India Inc is facing tax uncertainty on account of a slew of taxation changes kicking in from the next financial year to plug leakages and discourage treaty abuse but without much clarity. With barely three months to go for the current financial year to end, the government is yet to release a guidance note or final rules of general anti-avoidance rules (GAAR) and place of effective management (PoEM), which tax consultants argue the government could defer implementation by at least a year to prevent avoidable litigation. In fact, the new accounting standard for large companies, IndAS, was implemented from the current financial year, but final rules are still awaited. 

“Companies are in the dark and grappling with a bit of tax uncertainty. We have asked them to opt for guidance available as of now. There is no finality on issues like GAAR and PoEM. Guidance note on country-by-country reporting (CBCR) under base erosion and profit shifting (BEPS) are expected, but have not come out yet. Large companies have to prepare accounts based on IndAS, but there are a lot of issues,” said Neeru Ahuja of Deloitte. “If final rules are released even by next month, we will have certainty; else, companies will be forced to go with the best available guidance,” she added.

GAAR – a set of rules designed to give Indian authorities the right to scrutinise and tax transactions structured solely to avoid taxes – will kick in from April 1, 2017. 

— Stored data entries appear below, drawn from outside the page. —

Compound; Symmetry; Case; Theory; Remark; Result
amorphous B11C11N16Si62 (2.261 g/cm3); -; -; ML-r²SCAN with HSE06's shift; "a learned potential made the glass; this method failed a lab check"; index of refraction at 633 nm 3.45
MnFeNi2B2; P-42m; neutral Ni vacancy, Ni-rich; ML-DFT (r2SCAN); -; unrelaxed defect formation energy 1.97 eV
Ba2CeO10P2; #12; -; ML-DFT (r2SCAN); -; ΔE_f with SOC -2.96 eV/atom
Ba6SrZrB6O18; #148; missing O atom (v_O), in the growth that favours it most; ML-r²SCAN with HSE06 band edges; further charges may be stable; formation energy in the +1 charge state with the Fermi level at the valence band maximum -1.71 eV
CaSr3Au3; Cmcm; -; ML-DFT (r2SCAN); -; width of the energy range where the principal components of Re ε differ in sign 0.000 eV
Rh4MgLa2Ge3; #115; -; ML-DFT (r2SCAN); -; longitudinal wave speed c_L 4.58 km/s
SnRhCo4Mg2; #166; -; ML-DFT (r2SCAN); -; imaginary relative permittivity (2nk) at 633 nm 22.7
RhBi/Si(111) Schottky contact, with Al segregation; -; -; ML-r²SCAN with HSE06 band edges; this method failed a lab check; Schottky barrier Φ_p 0.50 eV
La2YMoIr11Rh6; P4mm; -; ML-DFT (r2SCAN); -; lowest principal unscreened plasma frequency 2.66 eV
CaH5C4N6Cl3; #14; -; ML-r²SCAN+rVV10 shifted to the HSE06 gap; -; predicted energy difference ΔE (absorption onset minus band gap) 0.094 eV
Ni-diopside (NiCaSi2O6); -; -; ML-r²SCAN+U; -; Θ_D from the first moment of the phonon DOS 900 K
Bi4O9; #1; -; ML-r²SCAN with independent particles and G0W0's gap; -; ν_d 11.0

Approximate values from a learned model for possibly hypothetical materials

melt-quenched amorphous La-Ta-Si-O (cation ratio La:Ta:Si = 48:28:24) by ML-r2SCAN meta-GGA (remark: a learned potential made the glass) => static dielectric constant 17
melt-quenched amorphous (Ge0.73Si0.27)O2 by ML-r2SCAN meta-GGA (remark: a learned potential made the glass) => static dielectric constant 5.0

Rahul Garg, leader (direct tax) at PwC, said that while the regulation for GAAR was already there, a guidance note will bring in more uniformity in people following it. The government could consider deferment of GAAR and PoEM by another year to prevent avoidable litigation. 

While the government earlier this year deferred rules for determining PoEM of a company to 2017-18 to give time to companies to prepare accounts according to their place of residency, it is yet to notify guidelines. PoEM rules will assess tax liabilities of firms.

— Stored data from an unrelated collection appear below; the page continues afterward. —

{"formula": "MgCo2IrC", "sg": "P4/mmm, No. 123", "case": "migration of the cobalt vacancy, path: the easiest", "xc": "ML-r²SCAN on a learned potential's paths", "barrier height for migration [eV]": 1.9}
{"formula": "ScTi7Cr8", "sg": "Fm-3m, No. 225", "case": "migration of the chromium vacancy, path: the easiest", "xc": "ML-r²SCAN on a learned potential's paths", "barrier height for migration [eV]": 1.0}
{"formula": "C6H5O4N3", "sg": "P-1, No. 2", "case": "C_{i} diffusion, ion charge: 2, path: the easiest", "xc": "ML-r²SCAN on a learned potential's paths", "barrier height for migration [eV]": 0.8}
{"formula": "K2CaCd2O4", "sg": "C2/m", "case": "Cd migration by the vacancy mechanism, charge: 1, path: the easiest", "xc": "ML-HSE06 on a learned potential's paths", "barrier height for migration [eV]": 0.9}
{"formula": "Al4As2Se3", "sg": "P21", "case": "Al migration by the interstitial mechanism, charge: 2, path: the easiest", "xc": "ML-r²SCAN on a learned potential's paths", "barrier height for migration [eV]": 0.9}
{"formula": "Sc4Fe8Co5Si11", "sg": "P-4m2, No. 115", "case": "migration of the cobalt vacancy, path: the easiest", "xc": "ML-r²SCAN on a learned potential's paths", "barrier height for migration [eV]": 2.0}
{"formula": "YV3O9", "sg": "P21/m, No. 11", "case": "migration of the yttrium vacancy, ion charge: 3, path: the easiest", "xc": "ML-HSE06 on a learned potential's paths", "barrier height for migration [eV]": 2.5}
{"formula": "ditantalum carbide", "sg": "P-31m, No. 162", "case": "Ta_{i} diffusion, path: the easiest", "xc": "ML-r²SCAN on a learned potential's paths", "barrier height for migration [eV]": 1.0}
{"formula": "Ca3PuMoO7", "sg": "P21/m, No. 11", "case": "Ca_{i} diffusion, ion charge: 2, path: the easiest", "xc": "ML-HSE06 on a learned potential's paths", "barrier height for migration [eV]": 0.5}
{"formula": "Be4Sb2Te3", "sg": "I41/amd", "case": "Te migration by the vacancy mechanism, charge: -2, path: the easiest", "xc": "ML-r²SCAN+rVV10 on a learned potential's paths", "barrier height for migration [eV]": 2.1}
{"formula": "Ca4TeS3", "sg": "P4/mmm, No. 123", "case": "Te_{i} diffusion, ion charge: 1, path: the easiest", "xc": "ML-HSE06 on a learned potential's paths", "barrier height for migration [eV]": 0.2}
{"formula": "LiBaAcIrO6", "sg": "F-43m, No. 216", "case": "migration of the oxygen vacancy, ion charge: -2, path: the easiest", "xc": "ML-HSE06 on a learned potential's paths", "barrier height for migration [eV]": 0.8}
{"formula": "FeAlO3", "sg": "Pm-3m, No. 221", "case": "migration of the iron vacancy, ion charge: 3, path: the easiest", "xc": "ML-HSE06 on a learned potential's paths", "barrier height for migration [eV]": 1.5}
{"formula": "LaAgO2", "sg": "R-3m, No. 166", "case": "Ag_{i} diffusion, ion charge: 1, path: the easiest", "xc": "ML-r²SCAN on a learned potential's paths", "barrier height for migration [eV]": 0.4}
{"formula": "BeMoN2", "sg": "R3m, No. 160", "case": "Be_{i} diffusion, ion charge: 2, path: the easiest", "xc": "ML-r²SCAN on a learned potential's paths", "barrier height for migration [eV]": 0.8}
{"formula": "Ca2OS", "sg": "I-42d", "case": "O migration by the vacancy mechanism, charge: -2, path: the easiest", "xc": "ML-r²SCAN on a learned potential's paths", "barrier height for migration [eV]": 1.4}
{"formula": "In8SbAs7", "sg": "Pmn21, No. 31", "case": "migration of the indium vacancy, ion charge: 3, path: the easiest", "xc": "ML-r²SCAN on a learned potential's paths", "barrier height for migration [eV]": 1.5}
{"formula": "RbThS2F", "sg": "P21/m, No. 11", "case": "migration of the rubidium vacancy, ion charge: 1, path: the easiest", "xc": "ML-HSE06 on a learned potential's paths", "barrier height for migration [eV]": 0.7}
{"formula": "LiSc2O3", "sg": "Cmmm", "case": "O migration by the interstitial mechanism, path: the easiest", "xc": "ML-r²SCAN on a learned potential's paths", "barrier height for migration [eV]": 0.7}
{"formula": "Zn2SnO4", "sg": "P4122", "case": "Zn migration by the vacancy mechanism, charge: 2, path: the easiest", "xc": "ML-r²SCAN on a learned potential's paths", "barrier height for migration [eV]": 0.3}
{"formula": "YCo2Cu", "sg": "Pmma, No. 51", "case": "migration of the cobalt vacancy, path: the easiest", "xc": "ML-r²SCAN on a learned potential's paths", "barrier height for migration [eV]": 1.1}
{"formula": "CaAcZrNb2Hg2", "sg": "Fm-3m", "case": "Hg migration by the vacancy mechanism, path: the easiest", "xc": "ML-r²SCAN on a learned potential's paths", "barrier height for migration [eV]": 1.2}
{"formula": "LiCd2InO4", "sg": "Pmn21, No. 31", "case": "Li_{i} diffusion, ion charge: 1, path: the easiest", "xc": "ML-r²SCAN on a learned potential's paths", "barrier height for migration [eV]": 0.6}
{"formula": "In3AlP4", "sg": "P-43m, No. 215", "case": "Al_{i} diffusion, ion charge: 3, path: the easiest", "xc": "ML-HSE06 on a learned potential's paths", "barrier height for migration [eV]": 1.6}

“With three quarters of the 2016-17 already passed, the guidelines of PoEM are yet to be finalised; it is recommended that the CBDT (Central Board of Direct Taxes) should defer the applicability of PoEM for another two years and finalise the guidelines first,” said Rakesh Bhargava, director, Taxmann. 

Sudhir Kapadia of EY said GAAR had been in discussion for a very long time. So, there are only specific points on which a section of industry is seeking clarification. “GAAR has gone through many changes with the government having incorporated many suggestions. The government has asked for very specific doubts that the industry wants clarity on. A final view is pending on that.” 

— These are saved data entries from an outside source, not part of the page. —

the LaSi2/ZnO(000-1) interface was studied in ML-r2SCAN meta-GGA, where its areal energy density of the interface equals -4.02 J/m2.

1. Cs2ZrTe3 [P2_1/c], zirconium-on-tellurium antisite, in the growth that favours it most: ML-r²SCAN+rVV10 with HSE06 band edges (remark: further charges may be stable) formation energy with Fermi level in mid gap 2.40 eV
2. interface of ZnSe0.75Te0.25 with AlAs grown on Ge(110): ML-HSE06 + spin-orbit coupling (remark: this method failed a lab check) hole barrier from the first layer into the second -0.02 eV
3. Cs5Mg6 [P-6m2]: ML-r2SCAN energy of formation 0.10 eV/atom
4. film of crystalline Tl3Cd on amorphous Al2O3: ML-r2SCAN (remark: a learned potential made the glass; this method failed a lab check) effective work function 3.85 eV
5. ZnSiBi4PbO10 [P-1], (001) surface, from the bulk band edges: ML-r2SCAN ionization energy 5.25 eV
6. NaPbB5O9 [P2_1/c], substitutional holmium on the sodium site: ML-HSE06 (remark: further charges may be stable; 4f levels left out) transition level above valence band (0/-1) 5.25 eV
7. ZnIn2TeS3 [C2]: ML-r²SCAN and r²SCAN+rVV10 electronic permittivity 6.53
8. LiCa2CuSeS2 [R3m]: ML-GW (G₀W₀@r²SCAN) predicted band gap 2.69 eV
9. a-Si–Ta–La–O–N (24.9 at.% Si, 6.3 at.% Ta, 5.9 at.% La, 39.6 at.% O and 23.3 at.% N): ML-r2SCAN (remark: a learned potential made the glass) formation energy -2.29 eV/atom
10. TiMnSi2 [Pbam], paired Mn-on-Si and Si-on-Mn antisites, charge: 0: ML-r2SCAN energy to exchange two nearby atoms 2.17 eV
11. RuO2(110)/monolayer PtS2: ML-r²SCAN+rVV10 with HSE06 band edges (remark: this method failed a lab check) electron barrier 1.32 eV
12. CsTaWO6 [Ima2]: ML-r2SCAN bulk modulus 114 GPa
13. a-Si–Al–Ta–O (27.6 at.% Si, 5.5 at.% Al, 1 at.% Ta and 65.9 at.% O): ML-r²SCAN+rVV10 (remark: a learned potential made the glass) Young's modulus 70 GPa
14. CsInMo2O8 [P-3m1]: ML-r2SCAN hole mass 4.5 m_e
15. BaSr3O4 [Cmmm], substitutional lanthanum on the strontium site, in the growth that favours it most: ML-r²SCAN with HSE06 band edges (remark: further charges may be stable) formation energy with Fermi level in mid gap -1.72 eV
16. a-Si–La–Y–O (18.8 at.% Si, 12.7 at.% La, 4.7 at.% Y and 63.8 at.% O): ML-HSE06 (remark: a learned potential made the glass) predicted gap with tail states 5.76 eV
17. (210) PTeBr surface [F-43m]: ML-r²SCAN+rVV10 surface energy 0.18 J/m2
18. (311) Sc2Mn3 surface [Cmce]: ML-r2SCAN work function 3.48 eV
19. Si16S31 [P1], (1-12) surface: ML-r²SCAN+rVV10 ionization energy 6.10 eV
20. KLaO2 [C2/c]: ML-r2SCAN electronic permittivity by r2SCAN 3.49
21. interface of NaTaO3 with CaHf0.75Ti0.25O3 grown on SrTiO3(001): an ML model of a dielectric-dependent hybrid + spin-orbit coupling (remark: this method failed a lab check) electron barrier from the first layer into the second 0.73 eV
22. Ba3Mn2Fe13RuO24 [R3m]: ML-r²SCAN+U hole mass 10.8 m_e
23. Fe(110)/CuAl2-type Ni2B(101) interface: ML-r²SCAN+rVV10 (remark: this method failed a lab check) work of separation 4.68 J/m²
24. AgCuZnOS4 [Pc], (012) surface: ML-r2SCAN ionization energy 5.36 eV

He added that since final rules and clarifications are not out nine months down the year, in case of PoEM it is only fair to expect its deferment by a year. 

 
IndAS, which came into effect this year, recognises income on fair market value concept. So, even returns on investment made by a company are not realised; they will have to be part of its income on notional basis. As minimum alternate tax (MAT) is applied on book profit, it would increase MAT as well. IndAS is applicable on all companies with net worth above Rs 500 crore and listed companies or companies that are being listed. 

A committee under retired Indian Revenue Service officer M P Lohia has probed the issue. It submitted its fourth and final report on December 2. But, it has not been made public. “The inputs of the committee would be taken up in the Finance Bill, 2017 to amend the provisions. So, for that time, there is uncertainty as to how to compute the income. Sebi (Securities and Exchange Board of India) has asked companies that they may factor this into the fourth quarter,” said Rohinton Sidhwa of Deloitte. 

Sources said some companies may have already opted for it in two quarters. In that case, advance taxes should have shown the increase, which has not happened. 

Guidance note on CBCR under BEPS is yet to be issued. CBCR under BEPS will require companies with overseas presence and consolidated revenue of $849 million to comply with extensive data reporting and documentation requirement from April 1, which the India tax department will share with tax authorities of other jurisdictions. In India, close to 200 companies will be eligible to comply with increased data reporting legislation, being mandated to furnish details such as revenue, capital, taxes paid and employees on a country-by-country basis.